Oven baked Malaysian style U.S. Potato casserole with chicken rendang meatloaf


  • 400gm Fresh U.S. Russet Potatoes
  • 100gm 3 cheese mixture (Parmesan, cheddar and mozzarella)
  • 50gm Unsalted Butter
  • 20gm Salt
  • 10gm Pepper

Rendang Chicken

  • 200gm Chicken minced
  • 50gm Rendang paste
  • 20gm Onion white (Small dice)
  • 20gm Carrot (Small dice)
  • 20gm Celery (Small dice)
  • 10ml Cooking oil


  1. Standby a medium size stock pot and add water. Cut the fresh U.S. Russet potatoes into cubes.
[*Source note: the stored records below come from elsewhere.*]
According to ML-r2SCAN + SOC, monoclinic Ba2Y2O5 (space group No. 12) has an energy separation of the spin-split conduction bands of 0 meV.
Neural-network predictions for materials that may not exist (not calculations)

We ran ML-r2SCAN on Na5CoSb2 (space group Pmna) and found that its density is 3.3 g/cm³.
We ran ML-r2SCAN on ScRh2Al (space group P-31m, trigonal) and found that its density is 7.7 g/cm³.
When CrAg7Zn4 (space group P-1, triclinic) is calculated with ML-r2SCAN, the density is 9 g/cm³.
When MgCuRhW2O10 (space group C2, monoclinic) is calculated with ML-r²SCAN+U, the density is 7.3 g/cm³.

Surrogate-model predictions for real and hypothetical materials (not first-principles results):

ML-r2SCAN+rVV10 run on Al (001) coating on MnP-structured NiSi (210) (remark: this method failed a lab check) finished: separation work = 2.49 J/m^2
ML-r2SCAN+rVV10 run on Tl (0001) coating on HfO2 (001) (baddeleyite type) (remark: this method failed a lab check) finished: separation work = 0.54 J/m^2
ML-r2SCAN+rVV10 run on Pt3Sn (111) coating on N-terminated TaN (11−21) (ε-TaN type) (remark: this method failed a lab check) finished: separation work = 2.67 J/m^2
ML-r2SCAN+rVV10 run on CuPd (110) coating on anti-rutile-structured Ti2N (101) (remark: this method failed a lab check) finished: separation work = 3.43 J/m^2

# Surrogate-model predictions for known or invented materials (not first-principles results)

According to ML-GW (G₀W₀@r2SCAN), Tm2AlGeBi2Te9 [R-3] (remark: 4f levels left out) has a predicted energy band gap of 0.85 eV. At the ML-DFT-HSE06 level, tetragonal Cu2LaNpO2S2 [P4/mmm, #123] shows a predicted energy band gap of 1.91 eV.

Output of a DFT surrogate for real and hypothetical materials.

- tetragonal CaFe$_{2}$P$_{2}$ (I4/mmm): ML-DFT (PBEsol) phonon-limited resistivity at 300 K 42.1 μΩ cm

Ba3Sn2Br11Cl3; ML-estimated melting temperature; 790 K
Reminder to self: ML-estimated bandgap of FeSb0.1As1.9 = 1.34 electron volts.
Correction: the ML-estimated band gap of BaTa2P2O11 is 4.02 eV.
The accepted ML-estimated Poisson's ratio σ of F (elemental fluorine) is 0.22.
% LiZnInCl6: ML-estimated heat of formation = -1.52 eV/atom
Importantly, the ML-estimated Debye temperature of InCo is 315 K.
Similarly, the ML-estimated θ_D of YPt13 is 226 kelvin.
Panel (b): InGaZnO3.75S0.25, room-temperature ML-estimated band-gap energy 3.23 electron-volts.
Inset: H4C5I2O4 (P2_1/c, monoclinic); ML-estimated formation enthalpy = -0.40 eV/atom.
The ML-estimated band gap of Ba0.7Sr0.3Zn2P2 is of order 0.81 electron volts.
Sn0.98Co0.02O2; ML-estimated band gap energy; 3.8 eV
LiRb3(RhO3)2    ML-estimated bulk modulus    41 gigapascals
Formula  Functional  Interface dipole potential step ΔV [eV]
P-62m NaO (10-10) covered by Fm-3m HfN (100)  ML-r2SCAN+rVV10  0.58
Pn-3m Cu2O (111) covered by Pn-3m Cu2O (111), fit 2  ML-r2SCAN+rVV10  -0.01
I4/mmm Ba2SnO4 (001) covered by P21/c HfO2 (10-1)  ML-r2SCAN+rVV10  2.75
Pna21 BiInO3 (110) covered by Pm-3m VIr3 (100)  ML-r2SCAN+rVV10  1.02
F-43m BN (100) covered by P4mm BaTiO3 (110)  ML-r2SCAN+rVV10  -2.04
Fm-3m NaBr (100) covered by Fm-3m NaF (100)  ML-r2SCAN+rVV10  -0.88
P-4m2 InGaAs2 (100) [zincblende (110)] covered by Fm-3m HfC (100)  ML-r2SCAN+rVV10  -0.41
P-3m1 BaMg2As2 (0001) covered by Pnnm CaCl2 (100)  ML-r2SCAN+rVV10  1.05
P-3m1 HfSe2 (0001) covered by Im-3m Nb (110)  ML-r2SCAN+rVV10  -0.33
Cmcm MgTi2O5(001) on Fd-3m Si(100), fit 4  ML-r2SCAN+rVV10  -1.30
Pca21 HfO2 (100) covered by P4/nmm WO3 (001)  ML-r2SCAN+rVV10  -0.81
Fd-3m Ge (100) covered by P21/m HfSe3 (001), fit 3  ML-r2SCAN+rVV10  0.57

Br<sub>2</sub>Ca<sub>3</sub>Ni<sub>2</sub>O<sub>4</sub> (I4/mmm, #139) was studied in ML-r2SCAN+rVV10, where its estimated direct band gap deformation potential ∂E<sub>g</sub>,dir/∂ln V equals 0.10 eV.
AgCs<sub>3</sub>IrO<sub>4</sub> (C2/c, #15) was studied in ML-r2SCAN, where its estimated direct band gap deformation potential ∂E<sub>g</sub>,dir/∂ln V equals 0.45 eV.
InO<sub>4</sub>Th (P2<sub>1</sub>/c, #14) was studied in ML-r2SCAN, where its estimated direct band gap deformation potential ∂E<sub>g</sub>,dir/∂ln V equals -4.49 eV.
Hf<sub>3</sub>O<sub>12</sub>Ti<sub>2</sub>Zr (I4<sub>1</sub>, #80) was studied in ML-r2SCAN+U, where its estimated direct band gap deformation potential ∂E<sub>g</sub>,dir/∂ln V equals -1.63 eV.
Ag<sub>2</sub>BeGeSe<sub>4</sub> (I-4, #82) was studied in ML-r2SCAN, where its estimated direct band gap deformation potential ∂E<sub>g</sub>,dir/∂ln V equals -2.65 eV.
Within ML-r2SCAN+U, CaLa3In4O12 (Pm) is found to have an estimated direct band gap deformation potential ∂E<sub>g</sub>,dir/∂ln V of -0.76 eV.
Within ML-r2SCAN+rVV10, As2Se2S (P3m1) is found to have an estimated direct band gap deformation potential ∂E<sub>g</sub>,dir/∂ln V of 1.73 eV.
Within ML-r2SCAN+U, Co<sub>2</sub>CrO<sub>11</sub>Sr<sub>3</sub>Tl<sub>2</sub> (I-4m2, #119) is found to have an estimated direct band gap deformation potential ∂E<sub>g</sub>,dir/∂ln V of 0.61 eV.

Once the water is boiling, put the U.S. Russet potato cubes into the pot and boil for 15 minutes or until the U.S. potato cubes are soft and cooked. Drain the excess water and transfer the potato cubes into a mixing bowl.
  2. Mash the potato cubes in the mixing bowl before adding the unsalted butter, 3 grated cheeses, salt and pepper. Mix well.
  3. Standby a medium size nonstick pan and add oil. Once the oil is hot, sauté first the celery, carrot and onion. Next add the minced chicken and rendang paste. Cook for another 5 minutes and set aside.
  4. Standby a casserole pot. Brush some melted butter on the on the side and the surface of the casserole pot. Spread the rendang chicken evenly on the casserole pot. Next spread the next layer with the mashed potato mixture and spread evenly. Last but not least, add more of the 3 mixture cheeses for the last layer on top.
  5. Preheat the oven to 356°F (180°C). Baked the potato casserole for 20 minutes. Ready to serve.